Maybe those rivers were customers of Google ad-words…did you see the one for this entry? “Crater — Looking for Crater? Find exactly what you want today.”
–Bob
They are geological formations not unidentified stationary mysteries. Try following the history of plate tectonics in that region and you will see how the formations occurred.
Shoemaker-Levy Nine proved a cometary mass can desetigrate creating a bombardment of gargantuate proportions. I’m sure those impacts seen from the earth were the larger ones and thousands or even millions of smaller fragments collided but could not be seen. The age of the Bays suggest the area was under a shallow sea at times. Fragmentary impact into water and at an angle could account for the Bays. If the fragments were cometary in origin,then it is highly possible they were ice and carried fewer traces of irriduim that an iron meteorite would. Of course the ice would have vaporized upon impact leaving no traces. It would also account for the overlapping of the Bays,one atop the other as they frequently appear. This would be true for a “stream” of debris traveling along in a line,impacting at differnt intervals. The best test of my theory would be to simply toss various sized stones into a semi-dry mud puddle then observe the markings when it dried. This type of disaster would also leave a distinct carbon layer from decaying vegitation much like that that was found at Tunguska.This is my theory.
Use Occam’s Razor.
The angle of the oval shape indicates that whatever made these shapes came from north-north west direction, and angled inclination impact. There are NO perfectly circular bays that would mimic a meteor impact from directly above.

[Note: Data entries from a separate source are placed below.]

Machine-learning estimates, not calculations

Q: What does ML-HSE06 give for the magnesium–scandium complex (MgSi–ScSi) in beta-Si₃N₄ (P6₃/m)?
A: The association energy for Mg_Si[-] + Sc_Si[-] -> (Mg_Si–Sc_Si)[2-] (energy cost of separating the pair) is -0.28 eV.

Task: estimate the ML-predicted HSE06 result for the chlorine–gallium complex (Cl_N–Gaᵢ) in GaN (gallium nitride).
Answer: association energy for Cl_N[2+] + Gaᵢ[+] -> (Cl_N–Gaᵢ)[3+] (energy cost of separating the pair) -1.08 eV

Q: What does surrogate HSE06 give for Cl on C's site next to Cl on C's site in 4H-SiC (P63mc) (remark: shallow levels aren't counted)?
A: The (4+/3+) charge transition level above the VBM is 1.36 eV.

Task: estimate the surrogate HSE06 result for the aluminum–arsenic complex (AlSi–AsGe) in zinc-blende Si₀.₅Ge₀.₅ (F4̄3m) (an ordered alloy).
Answer: association energy for Fermi level at the valence band maximum (energy cost of separating the pair) 0.66 eV

Q: What does ML-estimated HSE06 give for the sulfur–tin complex (SO–SnZn) in ZnO (zinc oxide) (remark: shallow levels aren't counted)?
A: The (2+/+) charge transition level above the VBM is 2.37 eV.

Q: What does surrogate HSE06 give for the vacancy–carbon complex (Vac_O–Cᵢ) in zircon-type HfSiO₄?
A: The association energy for Vac_O[0] + Cᵢ[-] -> (Vac_O–Cᵢ)[-] (energy cost of separating the pair) is 2.31 eV.

Task: estimate the ML-HSE06 result for the sulfur–tellurium complex (SN–TeN) in AlN (aluminum nitride).
Answer: association energy for S_N[+] + Te_N[+] -> (S_N–Te_N)[2+] (energy cost of separating the pair) -0.4 eV

Task: estimate the surrogate HSE06 result for the iron–tellurium complex (FeAl–TeO) in theta-Al₂O₃ (remark: shallow levels aren't counted).
Answer: (0/-) charge transition level above the VBM 4.03 eV

Q: What does ML-estimated HSE06 give for the aluminum–lithium complex (AlHf–LiHf) in baddeleyite-type HfO₂?
A: The association energy for Al_Hf[0] + Li_Hf[0] -> (Al_Hf–Li_Hf)[0] (energy cost of separating the pair) is 1.38 eV.

Q: What does estimated HSE06 give for a vacancy of O next to interstitial F in beta-Ga2O3 (C2/m)?
A: The association energy for neutral defects (energy cost of separating the pair) is 2.28 eV.

Task: estimate the ML-predicted HSE06 result for a vacancy of Ti next to interstitial Co in anatase TiO2 (I41/amd).
Answer: association energy for Vac_Ti[4-] + Coᵢ[2+] -> (Vac_Ti–Coᵢ)[2-] (energy cost of separating the pair) 1.89 eV

Task: estimate the estimated HSE06 result for Cu on Si's site next to Sb on Si's site in Si2N2O (Cmc21).
Answer: association energy for Cu_Si[0] + Sb_Si[+] -> (Cu_Si–Sb_Si)[+] (energy cost of separating the pair) 0.5 eV

Q: What does ML-HSE06 give for the hafnium–vacancy complex (HfB–VN) in h-BN (remark: shallow levels aren't counted)?
A: The (+/0) charge transition level below the CBM is 3.02 eV.

Q: What does surrogate HSE06 give for the aluminum–hydrogen complex (Al_Si–Hᵢ) in α-quartz SiO₂ (P3₂21)?
A: The association energy for Fermi level at the conduction band minimum (energy cost of separating the pair) is -0.9 eV.

Q: What does estimated HSE06 give for the calcium–phosphorus complex (CaW–PSe) in 2H-WSe₂ (P6₃/mmc)?
A: The association energy for neutral defects (energy cost of separating the pair) is 0.76 eV.

Q: What does estimated HSE06 give for Sb migration by the interstitial mechanism in ZnS (F-43m) (zinc-blende, charge -1)?
A: The migration barrier is 0.76 eV.

Task: estimate the surrogate HSE06 result for the aluminum–zinc complex (AlSi–ZnSi) in Si.
Answer: association energy for Al_Si[-] + Zn_Si[0] -> (Al_Si–Zn_Si)[-] (energy cost of separating the pair) 0.89 eV

Q: What does surrogate HSE06 give for the lutetium–tungsten complex (LuZr–WZr) in m-ZrO₂ (remark: shallow levels aren't counted)?
A: The (0/-) charge transition level above the VBM is 3.73 eV.

Q: What does ML-predicted HSE06 give for the molybdenum–oxygen complex (MoIn–OAs) in CuAu-I ordered In₀.₅Ga₀.₅As (P4̄m2) (an ordered alloy)?
A: The association energy for Mo_In[+] + O_As[+] -> (Mo_In–O_As)[2+] (energy cost of separating the pair) is -0.08 eV.

Q: What does estimated HSE06 give for the arsenic–calcium complex (AsO–CaIn) in c-In₂O₃ (remark: shallow levels aren't counted)?
A: The (2+/0) charge transition level above the VBM is 2.18 eV.

Task: estimate the ML-estimated HSE06 result for a substitutional boron atom complexed with a vanadium interstitial defect in C (Fd3̄m).
Answer: association energy for B_C[-] + vanadiumᵢ[2+] -> (B_C–vanadiumᵢ)[+] (energy cost of separating the pair) 2.77 eV

Task: estimate the estimated HSE06 result for Ga on In's site next to interstitial In in zinc-blende InP (F-43m).
Answer: association energy for neutral defects (energy cost of separating the pair) 0.38 eV

Task: estimate the ML-predicted HSE06 result for the beryllium–lanthanum complex (BeZn–LaZn) in InGaZnO₄ (indium gallium zinc oxide) (P2/m) (an ordered alloy).
Answer: association energy for Fermi level at the valence band maximum (energy cost of separating the pair) 0.06 eV

Q: What does ML-HSE06 give for P migration by the interstitial mechanism in BeO (P63mc) (wurtzite, charge +3)?
A: The migration barrier is 2.44 eV.

Task: estimate the ML-predicted HSE06 result for the nickel–molybdenum complex (Ni_Mo–Moᵢ) in 2H-MoS₂ (P6₃/mmc).
Answer: association energy for Ni_Mo[-] + Moᵢ[+] -> (Ni_Mo–Moᵢ)[0] (energy cost of separating the pair) 2.12 eV

Task: estimate the surrogate HSE06 result for the germanium–lithium complex (Ge_Zr–Liᵢ) in zircon-type ZrSiO₄.
Answer: association energy for Ge_Zr[2-] + Liᵢ[+] -> (Ge_Zr–Liᵢ)[-] (energy cost of separating the pair) 1.48 eV

Q: What does ML-estimated HSE06 give for Ti on Y's site next to interstitial Li in cubic Y2O3 (Ia-3) (remark: shallow levels aren't counted)?
A: The (0/-) charge transition level above the VBM is 5.61 eV.

Task: estimate the ML-predicted HSE06 result for the lanthanum–zirconium complex (LaGa–ZrGa) in GaP (gallium phosphide).
Answer: association energy for neutral defects (energy cost of separating the pair) 0.12 eV

Task: estimate the estimated HSE06 result for Auᵢ migration in zinc-blende BAs (F4̄3m) (q=+1).
Answer: migration barrier 1.12 eV

Q: What does estimated HSE06 give for the calcium–gallium complex (CaZn–GaTe) in ZnTe (zinc telluride)?
A: The association energy for neutral defects (energy cost of separating the pair) is 0.38 eV.

Task: estimate the surrogate HSE06 result for the boron–germanium complex (BSc–GeSc) in cubic Sc₂O₃ (Ia3̄).
Answer: association energy for neutral defects (energy cost of separating the pair) 0.67 eV

Q: What does ML-estimated HSE06 give for Be on Mg's site next to interstitial Ni in MgO (Fm-3m)?
A: The association energy for Be_Mg[0] + Niᵢ[2+] -> (Be_Mg–Niᵢ)[2+] (energy cost of separating the pair) is 1.14 eV.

These are impact craters caused by massive, speeding chunks of ice. Specifically, ejecta (large chunks of ice) from a glacial ice sheet in the northern hemisphere, that was hit with either a meteor or more likely, a comet….most likely, the Laurentide ice sheet.
The Laurentide ice sheet was massive, over a mile thick in some places. The great lakes are a remnant of these massive repositories of water and earth-scouring power. If a comet hit this massive ice sheet at a slight angle, the pressure wave would have blasted a huge amount of the sheet outward. Some would have been vaporized into steam, other parts pulverized. But yet, ice is more friable than bedrock, and it is reasonable to assume that large, and even mountain-sized chunks were ejected along with smaller sized pieces. These chunks rapidly flew across the ancient sky, toward what today is the Carolinas, and they landed in approximately and relatively the same place at the same time.
Do an experiment on a frozen pond. Fire a bullet at an angle into the ice. Watch the dispersal pattern of the ice fragments into the surrounding snow. They have similar patterns as carolina bays.
Furthermore, there may be NO evidence of the crater itself, although future space based sensors may discover it. An impact of a comet into mile-thick ice would be relatively instantly erased, both by the flooding of the impact site with new snow and water, and the fact that the majority of the impact was absorbed by the massive ice sheet, which has melted away along with the crater.
Simply, Carolina bays are the splashes of ice from a massive impact event on the glacial ice sheet.
Don’t think Zebras. There’s no impact event, glacial or bare earth, it didn’t cause the Younger Dryus, there is no addition to the rims, when they intersect they build off the same base. These exist where persistant winds meet large volumes of alluvium, usually old or migrating river beds. I notice no mention of the proceedings from October 2009 that failed to find any support for Firestone et.al.